To answer a simple question leads to longer explanations. Which I don't mine doing.
I don't like digging a hole to put their food in and covering it up, so I just pick up the cardboard, put the food on top and maybe a little more wet sheared newspaper, then the cardboard back on top.
The cardboard fits inside the bin and it is replaced when it gets too messy., then it goes out in the garden, under a plant.
I picked up an office paper shredder at an auction and all our junk mail (with the plastic window out) goes through it.
I also use sawdust and lots of coffee grounds. They eat it all sooner or later.

Edited to add,
Yes I'm up most of the night, for the last 3 hours it has been snowing here maybe 4 " looks so nice.
I lived 90% of my life in South Florida and I find I love the snow, reflects the light, I think I could go out side and read a book.
Well it's 27 out there so I'll stay in and listen to my radio.

This message was edited Mar 5, 2012 2:39 AM

Kingsland, GA

My worm bin is also a rubbermaid and I keep it in my garage where it never really gets too cold so it gets pretty populated. I normally just dump all but a small handful out around my garden every season and start over with that small handful.

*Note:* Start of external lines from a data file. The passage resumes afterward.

CHGNet 0.3.0 (machine-learned potential) run on orthorhombic Al3 N2 P1 [Cmc21], -3% uniaxial strain parallel to [001] finished: volume per atom = 13.1 Å3/atom
GGA-PBEsol run on rhombohedral ordered Mg0.2Zn0.8S0.8Se0.2 [R3m] finished: harmonic mean of the directional hole effective masses = 0.524 m₀
r2SCAN+rVV10 run on MgZnO2 [Cm] finished: calculated direct band gap = 2.526 eV; vs experiment: MgZnO2 (alloy, P63mc): band gap = 4.5 eV (film)
PET-MAD-S 1.6 (machine-learned potential) run on orthorhombic As3 B4 In4 P5 [Pmm2] finished: G_VRH = 50.34 GPa, Young's modulus E in the Hill approximation = 128.0 GPa, Voigt-Reuss-Hill Poisson ratio ν_VRH = 0.272, HV (empirical estimate) = 7.601 GPa, longitudinal wave speed cL in a polycrystal = 5.723 km/s, transverse sound velocity vt of the polycrystalline aggregate = 3.204 km/s
GGA-PBE run on Sn2Si3CGe4 [R3m], +3% biaxial strain in the (0001) plane finished: εzz (z normal to the (0001) plane) = -1.173 %
PET-OMat-S (machine-learned potential) run on CdCu3O4 [Pm-3m] finished: longitudinal wave speed cL in a polycrystal = 5.165 km/s, transverse sound velocity vt of the polycrystalline aggregate = 1.814 km/s, Debye temperature ΘD from the average sound velocity = 277.7 K
GGA-PBEsol run on CdZn4S5 [I-4m2] (remark: doubtful: it includes the strain energy of another functional's geometry) finished: ΔEf = -0.80 eV atom⁻¹
LDA run on cubic potassium hexachloroniobate(V) [F-43m], biaxially strained by +1.6% in the (001) plane finished: calculated bandgap = 1.73 eV
AM05 run on rhombohedral Ga2 In1 N3 [R3] (remark: doubtful: it includes the strain energy of another functional's geometry) finished: ΔEf = -0.28 eV atom⁻¹
GGA-PBEsol run on Zn3SSeTe [P3m1], -1.5% biaxial strain in the (0001) plane finished: volume per atom = 22.6 Å3/atom
GGA-PBE run on rhombohedral Mo1 N3 Ta1 W1 [R3], biaxially strained by +1.5% in the (0001) plane (remark: without LO-TO splitting) finished: maximum zone-center phonon frequency (no LO-TO splitting) = 520 1/cm
GGA-PBEsol run on trigonal Ge2 Pd3 Pt2 Si3 [P3m1], under 5 GPa pressure finished: volume per atom = 16.0 Å3/atom
GGA-PBE run on R8 germanium [R-3], biaxially strained by +2.4% in the (0001) plane (remark: doubtful: the average over energy may be far from the value at the Fermi level itself, and can even change the other way) finished: D(E) averaged from about 0.2 eV below to about 0.2 eV above EF = 0.150 states/eV per atom
GGA-PBE run on hexagonal lithium indate [P-6m2] (remark: doubtful) finished: εs = 12.9
r2SCAN+D4 run on rhombohedral gallium monophosphide [R-3m], biaxially strained by +1% in the (11-20) plane finished: strain energy = 2.430 meV/atom, average in-plane normal stress (+ tensile, − compressive) = 1.912 GPa
PBE+D3(BJ) run on tetragonal ordered Cd0.5Hg0.5I2 [P-4m2] finished: volume per atom = 40.3 Å3/atom
GGA-PBE run on tetragonal In2 Pt8 Te1 [P4/mmm], biaxially strained by -1.5% in the (001) plane finished: D(E) averaged from about 0.4 eV below to about 0.4 eV above EF = 0.424 states/eV per atom
GGA-PBE run on tetragonal barium trisulfide [P-421m] finished: ΔEf = -1.08 eV atom⁻¹
GGA-PBEsol run on monoclinic Ir1 Ni1 Si4 Ti2 [Pm] finished: calculated bandgap = 0.00 eV
GGA-PBE run on tetragonal Fe10 Na1 P10 Sr4 [I4/m] finished: net magnetic moment μ = 0.00 μB per atom
PBEsol+D3 run on trigonal ordered AlAs0.5Sb0.5 [P3m1] finished: bulk elastic modulus = 63 GPa
GGA-PBE run on orthorhombic Ba1 Cd1 Sn2 [Amm2] finished: D(E) averaged from about 0.2 eV below to about 0.2 eV above EF = 0.441 states/eV per atom
GGA-PBEsol run on orthorhombic Co2 Fe2 Hf1 Y1 [Imm2] finished: calculated bandgap = 0.00 eV
PW91 run on akimotoite (MgSiO3) [R-3] finished: volume per atom = 9.0 Å3/atom; vs experiment: volume = 8.75 Å³/atom (diffraction)
MACE-MPA-0 (machine-learned potential) run on baddeleyite-type NbNO, biaxially strained by +3% in the (001) plane finished: strain energy = 22.61 meV/atom, average in-plane normal stress (+ tensile, − compressive) = 10.54 GPa
vdW-DF-cx run on tetragonal indium monophosphide [P4/nmm] (remark: doubtful) finished: D(E) averaged from about 0.2 eV below to about 0.2 eV above EF = 0.267 states/eV per atom
GGA-PBE run on AgInIr4O8 [F-43m] finished: D(E) averaged from about 0.4 eV below to about 0.4 eV above EF = 0.379 states/eV per atom
GGA-PBE run on CsCl-type RhFe finished: density ρ = 9.708 g/cc, average distance from each atom to its closest neighbor = 2.603 angstrom, unit-cell edge length a = 3.006 angstrom, mean distance d_avg of the 8 nearest atoms from the Fe site = 2.603 angstrom; vs experiment: a = 2.983 Å (CsCl type)
GGA-PBEsol run on ZrTiO4 [Cmmm], +2.25% uniaxial strain along [010], other dimensions held (remark: doubtful) finished: conduction-band effective mass = 0.96 m₀
PW91 run on trigonal Cr1 Hf1 Sb2 [P-3m1] (remark: not the ground state) finished: volume per atom = 23.1 Å3/atom
LDA run on orthorhombic C1 N2 Ti2 W1 [Imm2] (remark: doubtful: it includes the strain energy of another functional's geometry) finished: ΔEf = -1.30 eV atom⁻¹
PET-OMAD-S (machine-learned potential) run on ZnAl4 [Ccce] (remark: without LO-TO splitting) finished: maximum zone-center phonon frequency (no LO-TO splitting) = 322 1/cm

DFT results

Task: estimate the r²SCAN ΔSCF on r²SCAN+rVV10 geometries result for a C atom (bonded to 2 H and 2 C; 2.4 Å above the adsorbate-free surface's top heavy atom; one of 3 alike) of intact adsorbed HexSH on hydroxylated (1̄11) face of monoclinic-phase HfO₂ bearing 2.3 terminal and 2.3 bridging OH groups per square nanometer (coverage 0.76 per nm²) (remark: its lab check passed, but had no case like this).
Answer: E_B(C 1s) (adsorbate-free surface E_vac = 0, calibrated to one experimental line) 289.86 eV

Task: estimate the r²SCAN ΔSCF on r²SCAN+rVV10 geometries result for a C atom (bonded to 3 H and C; one of 2 alike) of intact adsorbed AlMe2(OiPr) on SiO₂(101) (α-cristobalite, single SiOH: 4.9 nm⁻²) (coverage 0.61 per nm²) (remark: its lab check passed, but had no case like this).
Answer: E_B(C 1s) (adsorbate-free surface E_vac = 0, calibrated to one experimental line) 290.04 eV

Q: What does r²SCAN ΔSCF on r²SCAN+rVV10 geometries give for a C atom (bonded to 3 H and C; one of 2 alike) of intact adsorbed SiH3(NEt2) on bare RuAl(110) surface (coverage 1.00 per nm²) (remark: its lab check passed, but had no case like this; at best metastable, as a reacted form is lower)?
A: The binding energy E_b of the carbon 1s level with respect to the Fermi energy after calibration to one experimental line is 284.88 eV.

Q: What does HSE06 ΔSCF on r²SCAN+rVV10 geometries give for a C atom (bonded to 3 H and O; one of 4 alike) of intact adsorbed Sn(OMe)4 on α-Al₂O₃ (0001) (hydroxylated, bridging OH: 15.3 nm⁻²) (coverage 0.73 per nm²) (remark: its lab check passed, but had no case like this)?
A: The E_B(C 1s) (adsorbate-free surface E_vac = 0, calibrated to one experimental line) is 290.57 eV.

Q: What does RPBE ΔSCF on r²SCAN+rVV10 geometries give for a C atom (in C4H10Al; bonded to 3 H and C; 3.9 Å above the adsorbate-free surface's top heavy atom) of reacted AlEt3 (split into C4H10Al (on Mo) and C2H5 (on Mo)) on bare Mo(110) (coverage 0.89 per nm²) (remark: its lab check passed, but had no case like this; other products may be lower)?
A: The binding energy E_b of the carbon 1s level with respect to the Fermi energy after calibration to one experimental line is 284.51 eV.

Task: estimate the PBEsol ΔSCF on r²SCAN+rVV10 geometries result for a C atom (bonded to 3 H and N; one of 4 alike) of intact adsorbed SiH2(NMe2)2 on bare Si(100) p(2×2) surface with tilted dimers (coverage 0.85 per nm²) (remark: its lab check passed, but had no case like this; partly dissociated, with a bond stretched by over 18%).
Answer: E_B(C 1s) (adsorbate-free surface E_vac = 0, calibrated to one experimental line) 291.02 eV

Q: What does r²SCAN ΔSCF on r²SCAN+rVV10 geometries give for a C atom (in CH3AlCl; bonded to 3 H and Al) of reacted AlMe2Cl (split into CH3AlCl (on O) and CH3 (on O)) on bare a-InGaZnO₄ surface (coverage 0.86 per nm²) (remark: its lab check passed, but had no case like this; one small patch, and a learned potential made the glass; other products may be lower)?
A: The E_B(C 1s) (adsorbate-free surface E_vac = 0, calibrated to one experimental line) is 289.38 eV.

Q: What does PBEsol ΔSCF on r²SCAN+rVV10 geometries give for a C atom (bonded to 3 H and Al, and to Ru of the surface; C-Al 2.11 Å, C-surface Ru 2.34 Å) of intact adsorbed AlMe3 on uncovered (0001) face of ruthenium (coverage 0.99 per nm²) (remark: its lab check passed, but had no case like this; at best metastable, as a reacted form is lower)?
A: The binding energy E_b of the carbon 1s level with respect to the Fermi energy after calibration to one experimental line is 284.03 eV.

Task: estimate the r²SCAN ΔSCF on r²SCAN+rVV10 geometries result for a C atom (bonded to 3 H and Pt; one of 3 alike) of gaseous trimethyl(methylcyclopentadienyl)platinum (Pt(MeCp)Me3) (isolated molecule) (remark: its lab check passed, but lacked some of these elements).
Answer: C 1s ionization potential (IP, relative to vacuum, aligned to one experimental line) 289.27 eV, carbon 1s core-electron binding energy shift (ΔCEBE) from C bonded to 4 H in gaseous CH₄ -1.57 eV, initial-state C 1s chemical shift referenced to C bonded to 4 H atoms in the free CH₄ molecule 0.10 eV and final-state component ΔE_final of the C 1s shift from C bonded to 4 H in CH₄ gas -1.67 eV

Task: estimate the r²SCAN ΔSCF on r²SCAN+rVV10 geometries result for a C atom (in CH3O3S, which has no bond to the surface; bonded to 3 H and S) of reacted MeSO3H (split into CH3O3S (with no bond to the surface) and H (on O)) on O/TiN(111) (1 ML in bulk-continuation N sites, 1/3 of the O present as OH) (coverage 1.08 per nm²) (remark: its lab check passed, but had no case like this; an idealized termination; other products may be lower; the hole is probably overscreened in this small cell; a charge-transfer final state, so the main line may lie higher).
Answer: binding energy E_b of the carbon 1s level with respect to the Fermi energy after calibration to one experimental line 286.59 eV

Q: What does r²SCAN ΔSCF on r²SCAN+rVV10 geometries give for a C atom (in C6H19N2Si, which has no bond to the surface; bonded to 3 H and Si; C-Si 1.85 Å) of reacted SiMe2(NMe2)2 (turned into C6H19N2Si (with H from the slab, with no bond to the surface)) on hydroxyl-covered anatase TiO₂(001) with a terminal OH density of 4.7 × 10¹⁴ cm⁻² (coverage 0.78 per nm²) (remark: its lab check passed, but had no case like this; the real surface's full reconstruction is left out; other products may be lower)?
A: The E_B(C 1s) (adsorbate-free surface E_vac = 0, calibrated to one experimental line) is 290.45 eV.

Task: estimate the r²SCAN ΔSCF on r²SCAN+rVV10 geometries result for a C atom (in C9H10O2Ru; bonded to 3 H and C) of reacted RuCpEt(CO)2 (inserted into a surface Si-N bond) on amorphous Si3N4 with 4.3 NH2 and 4.3 NH per nm² (coverage 0.86 per nm²) (remark: its lab check passed, but had no case like this; one small patch, and a learned potential made the glass; the surface is metastable, as it has a lower form; other products may be lower).
Answer: E_B(C 1s) (adsorbate-free surface E_vac = 0, calibrated to one experimental line) 288.29 eV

Dolan Springs, AZ(Zone 9a)

One possible reason for the worms crawling up the side of the bin: I've been told that when the barometer drops that generally means wet stormy weather on its way, so the worms instinctively head for higher ground. Don't know if that helps.

Long Beach, CA

Had not thought about that! Thanks. At the time the worms were crawling up the wall it was mid summer... no drastic climate change in Long Beach CA!!